In An Awfully Big Adventure, Hugh Grant again works with Director Mike Newell, portraying Meredith Potter, an individual whose charming facade belies a chilly interior. The character of Potter is a drastic departure from the role that made Grant famous (Charles, the bewildered romantic who captures the heart of Carrie in Four Weddings and a Funeral). While the character of Potter may be more successful and efficient at capturing his heart's desire, his heart is cold and he proves equally adept at destroying those who grow to love him.
While Grant may be the chief draw in bringing people to the theatre, it is Georgina Cates, as Stella, who will earn the most praise.
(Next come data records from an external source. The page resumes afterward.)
AgLiS2 (Pnnm) / PBEsol / longest distance from Ag to its first shell of neighbours: 2.389 Å
wurtzite beryllium monoxide (P6_3mc), sheared by +3.38% between the [0001] and [11-20] axes / PBE / theoretical band gap: 7.58 eV [measured: unstrained BeO (P63mc): band gap = 10.6 eV]
wurtzite cadmium(II) selenide / LDA / lowest optical phonon at the zone centre (negative if imaginary): 24.03 cm⁻¹
HfSn3Te8 (P-3m1) / PBE+D3(BJ) / density: 7.145 g/cm³ / mean distance to the nearest neighbour: 2.918 Å / lattice constant a: 8.374 Å / lattice constant c: 5.953 Å / mean distance from the Te site to its 3 nearest neighbours: 2.974 Å
ordered PbS0.125Se0.875 (Amm2), [100] axis strained uniaxially by +1% / rev-vdW-DF2 (remark: doubtful) / energy relative to the unstrained cell: 1.061 meV/atom
cubic barium metatitanate, (001)-plane biaxial strain: +1.6%, cell clamped out of plane / r2SCANh / theoretical band gap: 2.85 eV [measured: unstrained BaTiO3 (Pm-3m): band gap = 3.41 eV (thermal gap from high-temperature equilibrium conductivity (above 600 C), conductivity minimum vs PO2)]
MnSe3Sn (R3) / PBE / volume: 24.8 Å³ per atom
NbReS2Se2 (P-6m2), 6 GPa / PBE+D3(BJ) / volume: 17.4 Å³ per atom
Co3Pt2Cu3 (P4mm), +5.4% shear strain between [001] and [110] / PBEsol / net magnetic moment: 0.72 μB per atom
Ag3CoIn2O6 (C2/m), lattice parameters set to Na3In2CoO6 values / r2SCAN / mean distance to the nearest neighbour: 2.077 Å / mean distance from the Ag site to its 6 nearest neighbours: 2.452 Å
RbTi2CP (P4mm) / PET-OMAD-S (machine-learned potential) / volume: 22.6 Å³ per atom
HfO9Pb3Ti2 (P4/mmm) / PBE (remark: doubtful) / hole mass (harmonic mean over directions): 0.452 m_e
CMoSZr (P3m1), P3m1 chemical order, 50% hetero-pairs / PBEsol / density of states within about 0.4 eV of the Fermi level: 0.517 states/eV per atom / energy relative to the P-6m2 order with 100% unlike pairs: 20.29 meV/atom
ordered Si0.5Ge0.5 (P-3m1), (11-20)-plane biaxial strain: +2.4% / LDA / lowest optical phonon at the zone centre (negative if imaginary): 80.07 cm⁻¹
L12 FePd3 (Pm-3m) / LDA / density of states within about 0.2 eV of the Fermi level: 1.003 states/eV per atom / mean Fermi velocity: 2.740 10⁵ m/s / spin polarisation near the Fermi level: -46.87 % / largest spin moment on one atom: 3.210 μB [measured: ordered moment = 2.73 μB (Cu3Au type, for Fe, 300 K, neutron diffraction and magnetization)]
IrNi5Pt2Si8 (Pm), (001)-plane biaxial strain: -2.4% / PBEsol / volume: 12.5 Å³ per atom
GaAlAs2 (Cm) / PBEsol / lattice constant a: 14.91 Å / lattice constant b: 4.015 Å / lattice constant c: 6.939 Å / density: 4.452 g/cm³ / mean distance to the nearest neighbour: 2.458 Å / β of the conventional cell: 117.7 °
ordered Mg0.5Zn0.5O (Pmn2_1), [010] axis strained uniaxially by -1% / revPBE+D3 / volume: 12.4 Å³ per atom
Cu7In4Pd (P-3m1), [11-20] axis strained uniaxially by +0.5% / PBEsol / density of states within about 0.4 eV of the Fermi level: 0.232 states/eV per atom / energy relative to the unstrained cell: 0.028 meV/atom / uniaxial stress, positive in tension: 0.220 GPa
S6SiZn4 (Cc) / PW91 / hole mass (harmonic mean over directions): 0.659 m_e
iron monoselenide (FeSe), two-dimensional (2D) nanosheet / PBE (remark: doubtful) / work function: 4.38 eV
ditantalum pentoxide (Ta2O5) (I4/mmm) / PW91 / theoretical band gap: 1.68 eV [measured: Ta2O5 (phase not stated): band gap = 4.1 eV (approximate value)]
ordered Ta0.5Nb0.5Al3 (C2/m) / PET-OMat-S (machine-learned potential) / bulk modulus: 126 GPa
ordered Sn0.5Si0.5O2 (I-4) / SevenNet-0 (machine-learned potential) / bulk modulus: 18 GPa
{"formula": "MoSn2S2Se4", "sg": "C2/m", "xc": "PBEsol+DMFT", "calculated energy band gap [eV]": 0.00}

First-principles data

RuLa₂BaO₇ (space group P2₁/c, no. 14)
functional: r2SCAN
electron occupation of the 5p subshell per barium atom: 5.9
occupied Ba 5p band center relative to the valence band maximum: -11.27 eV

Her performance as the film's central character is thoroughly convincing and Stella's naivete and innocence is something you will with to protect and preserve. Just like in real life, there are characters in the film whose actions elevate and affirm her, and there are those who manipulate and debase. Never are these actions more clearly noticed than when used against an innocent.
The movie is on the novel written by Beryl Bainbridge and depicts her own experience working in a Liverpool theatre as a young girl.
Alan Rickman (Truly, Madly, Deeply) plays the well-respected actor P.L. O'Hara, who has a guilty past; which he revisits painfully through Stella.
An Awfully Big Adventure was an awfully big surprise to me. Like the The Unbearable Lightness of Being, I wrongfully concluded that the story would be lighthearted and cheery. This is no such film and the character of Stella and P.L. will weigh heavy on you mind long after you leave the theatre.